Of course if you are greedy/ambitious, you could try to make money on the way down as well by shorting the market. But that's for the degenerate gamblers. Don't do it as it's nigh impossible to predict when the markets will crash and you may go broke betting against the market.

> The smart thing to do is liquidate your investments and keep a nice pile of cash ready to reinvest when there is a bailout.

Good luck with that plan

What's wrong with having a nice pile of cash at this point in time?
How do you know when to sell? How much time the stock market would be in all time high? No one knows.

It's incredibly hard to time the market.

>what is the place to be in from an investment standpoint?

It depends who you are and what you know really. I mean in the 08 crash ideally you'd be "John Paulson made over $15 Billion for his firm by betting against sub-prime mortgages" but it's hard to pull that off. For the average person probably life as usual but don't leverage up too much. For someone a bit more active it might make sense to sell property if you think you are at the top of a bubble and maybe rent a while. Stocks like BRKA and FFH tend to do alright both in the crashes and otherwise - run by Buffett and a Buffett copier.

The writer correctly identifies the issue as a failure of policy, not markets, so comments that markets are working seem to miss the point.

At a policy level, we are largely powerless to effect any change, simply because the numbers at stake are so huge ($8T US mortgage market, $40T global trade, $80T investment assets) and the control of these so concentrated.

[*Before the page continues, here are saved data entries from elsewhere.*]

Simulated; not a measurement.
{"formula": "C13H9BrO", "space_group": "P-1", "property": "Bader charges", "method": {"name": "r²SCAN+rVV10, with Bader's analysis of the density", "program": "our DFT code", "known_error": "In our tests on over 100 crystals, our DFT code's and VASP's mean charges of an element differed by 0.01 e in the median, and by about 0.3 e at most, in perchlorates, where our DFT code's match a calculation with all the electrons."}, "notes": ["Sites are numbered by element in the order of the structure's list, and are given only where an element's atoms differ by 0.05 e or more.", "A Bader charge is not an oxidation state: in a salt it's usually smaller, and in an alloy it also counts how the atoms share the space.", "Our own script averages the atoms' charges, and gives any maximum of the density on a bond between two like atoms of a non-metal or metalloid to those atoms.", "The remaining notes are on the crystal's structure and ground state.", "In a crystal of molecules, the gap in r²SCAN+rVV10 was typically 35 to 45% narrower than by G₀W₀ in our tests."], "values": {"mean_charges_e": {"C": 0.04, "H": 0.08, "O": -1.18, "Br": -0.09}, "charges_of_unlike_sites_e": {"C1": -0.04, "C2": 1.0, "C3": -0.04, "C4": -0.05, "C5": -0.02, "C6": -0.03, "C7": -0.05, "C8": 0.01, "C9": -0.03, "C10": -0.03, "C11": -0.02, "C12": -0.13, "C13": 0.02, "H1": 0.1, "H2": 0.04, "H3": 0.08, "H4": 0.08, "H5": 0.05, "H6": 0.1, "H7": 0.08, "H8": 0.09, "H9": 0.07}, "mean_basin_volumes_Å3": {"C": 10.6, "H": 6.2, "O": 17.4, "Br": 37.5}}, "structure": {"cell": {"a": 6.045, "b": 7.082, "c": 11.947, "alpha": 97.8, "beta": 97.81, "gamma": 91.15}, "sites": [["C", "2i", 0.0082, 0.1398, 0.1813], ["C", "2i", 0.0246, 0.2657, 0.4975], ["C", "2i", 0.0479, 0.8433, 0.7093], ["C", "2i", 0.1026, 0.2438, 0.3837], ["C", "2i", 0.1099, 0.3382, 0.7078], ["C", "2i", 0.1836, 0.2689, 0.6043], ["C", "2i", 0.2126, 0.2152, 0.1627], ["C", "2i", 0.2448, 0.3337, 0.8106], ["C", "2i", 0.3094, 0.3157, 0.3648], ["C", "2i", 0.3628, 0.3028, 0.2546], ["C", "2i", 0.3952, 0.1929, 0.606], ["C", "2i", 0.4555, 0.2585, 0.8092], ["C", "2i", 0.4675, 0.8137, 0.2916], ["H", "2i", 0.0547, 0.6036, 0.2936], ["H", "2i", 0.1066, 0.9341, 0.8894], ["H", "2i", 0.208, 0.8979, 0.6938], ["H", "2i", 0.1884, 0.3889, 0.8905], ["H", "2i", 0.2568, 0.2036, 0.0772], ["H", "2i", 0.304, 0.8734, 0.291], ["H", "2i", 0.4274, 0.3858, 0.435], ["H", "2i", 0.4552, 0.1373, 0.5275], ["H", "2i", 0.5225, 0.3609, 0.2408], ["O", "2i", 0.1761, 0.7219, 0.497], ["Br", "2i", 0.3535, 0.7395, 0.0506]], "relaxed_in": "r²SCAN+rVV10", "starting_structure": "a measured one from the Crystallography Open Database"}, "ground_state": {"method": "r²SCAN+rVV10", "program": "our DFT code", "energy_above_hull_meV_per_atom": 209, "magnetic_order": "none"}, "run_times": {"this_property": ["Our DFT code, r²SCAN+rVV10 single point with Bader charges (48 atoms, 90 k-points): 30 s on 16 vCPUs (AMD EPYC)."]}}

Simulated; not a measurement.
{"formula": "C18H28N2O9", "space_group": "C2", "property": "spin–orbit splittings at the band edges", "method": {"name": "r²SCAN with spin–orbit coupling", "program": "dft", "known_error": "In our tests on 11 semiconductors with no atom heavier than tellurium, r²SCAN's split-off energies were typically 5% under the measured ones (in Carrier and Wei, arXiv:cond-mat/0403409), while its gaps are usually too narrow, and its spin splittings have had only one test against measurement (Sakano et al., arXiv:1205.3005)."}, "notes": ["The bands, and so the gap, were made self-consistent with spin–orbit coupling, with no atom moved.", "Coordinates of k are in the reciprocal axes of the conventional cell.", "The remaining notes are on the crystal's structure and ground state.", "In a crystal of molecules, the gap in r²SCAN+rVV10 was typically 35 to 45% narrower than by G₀W₀ in our tests."], "values": {"r²SCAN_gap_without_the_coupling_eV": 4.54, "r²SCAN_gap_with_the_coupling_eV": 4.54, "valence_top_at": "zone-boundary point k = (1, 0, −0.5)", "conduction_bottom_at": "near k = (0.33, 0, −0.33)", "valence_spin_splitting_meV": 0, "valence_spin_splitting_coefficient_α_eV_Å": "under 0.05", "conduction_spin_splitting_meV": 0}, "structure": {"cell": {"a": 9.983, "b": 7.096, "c": 13.832, "beta": 92.54}, "sites": [["C", "4c", 0.1153, 0, 0.3981], ["C", "4c", 0.1229, 0.652, 0.1385], ["C", "4c", 0.1181, 0.4484, 0.6441], ["C", "4c", 0.1524, 0.8469, 0.3426], ["C", "4c", 0.1551, 0.6011, 0.5881], ["C", "4c", 0.1736, 0.157, 0.742], ["C", "4c", 0.2114, 0.1281, 0.433], ["C", "4c", 0.2138, 0.3195, 0.6795], ["C", "4c", 0.2252, 0.1741, 0.8478], ["H", "4c", 0.0109, 0.0196, 0.4142], ["H", "4c", 0.0138, 0.4287, 0.6612], ["H", "4c", 0.0437, 0.0393, 0.046], ["H", "4c", 0.0643, 0.1466, 0.7416], ["H", "4c", 0.0763, 0.7484, 0.3159], ["H", "4c", 0.0844, 0.3882, 0.8769], ["H", "4c", 0.0798, 0.6999, 0.5609], ["H", "4c", 0.0989, 0.7611, 0.9134], ["H", "4c", 0.1789, 0.3179, 0.1614], ["H", "4c", 0.179, 0.064, 0.89], ["H", "4c", 0.1829, 0.2477, 0.4764], ["H", "4c", 0.2062, 0.3525, 0.9625], ["H", "4c", 0.2105, 0.0229, 0.7145], ["H", "4c", 0.2385, 0.4666, 0.8605], ["O", "2a", 0, 0.1252, 0], ["O", "4c", 0.0553, 0.7941, 0.1133], ["O", "4c", 0.0765, 0.4901, 0.1543], ["O", "4c", 0.1967, 0.743, 0.9325], ["O", "4c", 0.2468, 0.2135, 0.1613], ["N", "4c", 0.1852, 0.3566, 0.8891]], "relaxed_in": "r²SCAN+rVV10", "starting_structure": "a measured one from the Crystallography Open Database"}, "ground_state": {"method": "r²SCAN+rVV10", "program": "dft", "energy_above_hull_meV_per_atom": 223, "magnetic_order": "none"}, "notes_on_the_results": {"notes": ["Without the coupling, neither edge is a threefold level that lies clear of the other bands, so no split-off energy is given.", "Spins at the valence edge: the band's two branches lie within 1 meV of each other. Near the zone-boundary point k = (1, 0, −0.5) they have no splitting that is linear in k, or one with a coefficient under 0.05 eV Å.", "Spins at the conduction edge: the band's two branches lie within 1 meV of each other. The edge is a valley away from the k-points at which time reversal makes them meet, so it has no linear coefficient."]}, "run_times": {"this_property": ["r²SCAN single point, 2 runs (57 atoms): 7 s (24 k-points) and 17 s (96 k-points) on 16 vCPUs (AMD EPYC).", "r²SCAN single point with band energies, 2 runs (57 atoms, 24 k-points): 24 s (bands at 34 k-points) and 25 s (bands at 51 k-points) on 16 vCPUs.", "r²SCAN+SOC single point with band energies (57 atoms, 24 k-points, with a search for the band edges over many further k-points): 3.3 min on 16 vCPUs (Intel Xeon).", "Together these used 73 vCPU-minutes."]}}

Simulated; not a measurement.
{"formula": "La2CuZn7", "space_group": "P-4m2", "property": "plasma frequency and Fermi velocity", "method": {"name": "r²SCAN", "program": "The DFT code and BoltzTraP2 26.3.1", "known_error": "In our tests on 28 metals, its plasma frequencies missed the measured ones by 13% in the median and were mostly too high, most of all in the magnets Fe and FeSn, at 1.7 and 2.6 times the measured."}, "notes": ["BoltzTraP2 interpolated the bands from 680 irreducible k-points. The sums over the Fermi surface are at 300 K, without spin–orbit coupling. The plasma frequency is Drude's, unscreened. All electrons are taken to have one mean free path λ, which isn't calculated. Correlations that make electrons heavier are left out."], "structure": {"cell": {"a": 4.419, "c": 9.748}, "sites": [["La", "2g", 0, 0.5, 0.2456], ["Cu", "1a", 0, 0, 0], ["Zn", "1b", 0.5, 0.5, 0], ["Zn", "1c", 0.5, 0.5, 0.5], ["Zn", "1d", 0, 0, 0.5], ["Zn", "2g", 0, 0.5, 0.6301], ["Zn", "2g", 0, 0.5, 0.8813]], "relaxed_in": "r²SCAN", "starting_structure": "a calculated one from the Alexandria database"}, "values": {"plasma_frequency_eV": 4.43, "rms_fermi_velocity_1e5_m_per_s": 5.07, "resistivity_times_mean_free_path_1e-16_ohm_m2": 13.8, "lowest_plasma_frequency_eV": 3.77, "highest_plasma_frequency_eV": 4.73, "resistivity_times_mean_free_path_along_best_axis_1e-16_ohm_m2": 11.8, "resistivity_times_mean_free_path_along_worst_axis_1e-16_ohm_m2": 20.9}, "ground_state": {"method": "r²SCAN", "program": "dft", "energy_above_hull_meV_per_atom": 30, "magnetic_order": "none"}, "notes_on_the_results": {"notes": ["The plasma frequency is 4.73 eV in the ab plane and 3.77 along c, with a root mean square of 4.43. On their own k-mesh, these sums have 0.56 states per eV and atom at the Fermi level.", "The resistivity times λ is 11.8 × 10⁻¹⁶ Ω m² in the ab plane and 20.9 along c, with a harmonic mean of 13.8."]}, "run_times": {"this_property": ["r²SCAN single point with band energies (10 atoms, 256 k-points, bands at 50 k-points): 29 s on 4 vCPUs (AMD EPYC).", "r²SCAN single point with band energies, 6 runs (10 atoms, 256 k-points): from 13 s (bands at 126 k-points) to 34 s (bands at 680 k-points) on 16 vCPUs (AMD EPYC), summing to 2.4 min.", "BoltzTraP2, band interpolation and Boltzmann transport, 4 runs (10 atoms, 8 bands): from 5 s (50 irreducible k-points) to 7 s (680 irreducible k-points) on 4 vCPUs (AMD EPYC), summing to 24 s.", "Together these used 42 vCPU-minutes."]}}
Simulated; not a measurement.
{"formula": "CaInF5", "space_group": "C2/c", "property": "elastic stiffness", "method": {"name": "r²SCAN, from the stresses under strains of about 1% with the atoms relaxed, at 0 K", "program": "dft", "known_error": "In our tests of r²SCAN on semiconductors and insulators without moments, the bulk modulus was typically 6% from the measured one (167 crystals), and the shear modulus 4%, mostly too high (57)."}, "notes": ["The constants are the independent ones, in Voigt's notation, with x along a and y in the plane of a and b.", "The first three moduli are a polycrystal's, as Hill's means of Reuss's and Voigt's bounds, and they give the sound speeds and the Debye temperature. The hydrostatic bulk modulus is a single crystal's, in the limit of zero pressure. The minimum conductivity is Cahill's estimate of what vibrations alone would carry in the same solid fully disordered, at high temperature, and isn't the crystal's.", "An elastically stable crystal can still have unstable vibrations.", "The remaining notes are on the crystal's structure and ground state.", "The gap of a halide in r²SCAN is typically 25 to 35% too narrow, by our tests."], "caution": "Some of these results are doubtful; see the notes after them.", "values": {"bulk_modulus_GPa": 72.5, "shear_modulus_GPa": 27.3, "young_modulus_GPa": 72.8, "poisson_ratio": 0.33, "elastically_stable": true, "elastic_constants_GPa": {"C11": 168, "C12": 17.2, "C13": 54.5, "C22": 138, "C23": 50.1, "C33": 106, "C44": 24.7, "C55": 54.4, "C66": 11.6, "C15": 56.9, "C25": -19.8, "C35": -18.1, "C46": -7.1}, "density_g_per_cm3": 3.68, "hydrostatic_bulk_modulus_GPa": 72.1, "bulk_modulus_bounds_GPa": [72.1, 72.9], "shear_modulus_bounds_GPa": [17.2, 37.5], "universal_anisotropy_index": 5.9, "bulk_over_shear_modulus": 2.65, "young_moduli_along_x_y_z_GPa": [54.5, 111, 47.5], "linear_compressibilities_along_x_y_z_per_TPa": [4.3, 4.82, 4.76], "longitudinal_sound_speed_km_per_s": 5.44, "transverse_sound_speed_km_per_s": 2.73, "mean_sound_speed_km_per_s": 3.06, "debye_temperature_K": 360, "minimum_lattice_thermal_conductivity_W_per_m_K": 0.95}, "structure": {"cell": {"a": 9.325, "b": 6.735, "c": 7.945, "beta": 115.2}, "sites": [["Ca", "4e", 0, 0.4613, 0.25], ["In", "4a", 0, 0, 0], ["F", "4e", 0, 0.1044, 0.25], ["F", "8f", 0.0122, 0.3052, 0.9661], ["F", "8f", 0.2397, 0.025, 0.6255]], "relaxed_in": "r²SCAN", "starting_structure": "a calculated one, made by putting other elements into a structure from the Materials Project or the Crystallography Open Database and relaxing it with the learned potential PET-OMat"}, "ground_state": {"method": "r²SCAN", "program": "dft", "energy_above_hull_meV_per_atom": 32, "magnetic_order": "none"}, "notes_on_the_results": {"notes": ["The crystal is so anisotropic that its polycrystal's shear modulus, and what follows from that, is only a rough guide."]}, "run_times": {"this_property": ["r²SCAN relaxation in a fixed cell for the elastic constants, 5 runs (14 atoms, 98 k-points): from 7 s (4 steps) to 34 s (5 steps) on 16 vCPUs, summing to 78 s.", "r²SCAN relaxation in a fixed cell for the elastic constants, 3 runs (14 atoms, 98 k-points): from 33 s (3 steps) to 58 s (5 steps) on 4 vCPUs, summing to 2.2 min.", "r²SCAN relaxation in a fixed cell for the elastic constants (14 atoms, 98 k-points, 5 steps): 3 s on one H100 GPU.", "Together these used 30 vCPU-minutes and 3 s of an H100."]}}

But the flip side is that the Fintech opportunity is so huge, because it can exploit the same economics. Grab the opportunity to build services that offer simple value. Create transparency, empowerment, sharing... and you can do good.

GSEs may be bigger but also healthier than before. Though still a huge market, I also think the global OTC derivatives market has become smaller since 2014 (you can check some estimates at the BIS). That being said, it's 10 years after 2008 and there are plenty of signs that we're in the 3rd bubble in 20 years time.

Nosebleed valuations in tech. Second highest Shiller PE in S&P. The median PE of the S&P is higher than in 2001; so it's more broadly carried (can't find source right away).

It's also the age of the ETF, which was a good thing. Except that by now the industry may have created some real beauties. Remember XIV?

Also government bonds; as much as I love Italy, somebody bought the 10yr of that country for a 1% yield in 2016. Somebody also bought those Mexican 100yr bonds.

Even something as silly as Dogecoin's marketcap standing at $600 million suggests that the entire world is in the middle of a speculative binge.

It’s absolutely crazy bonds are being bought at negative real rates but large sums of money must be parked somewhere by huge funds. Plus they often have bond to equity to commodity to fixed asset mandates so they have to enter what they know to be money losing positions.
What's also interesting this time is the relationship between bond markets and modern ETFs.

Especially in Europe, ETFs can be synthetic. In some cases this means they're made up of generic filler material (e.g. German bunds), with some secret hobo spices (derivatives) to provide the ETF's specific flavouring.

Because of 10 years of central bank buying, all these bonds have been priced to perfection for deflationary scenarios. And as the world is mostly calibrated for small, well-announced yield changes, I wonder what an unexpected discontinuous "jerk" in yields would do to such ETFs.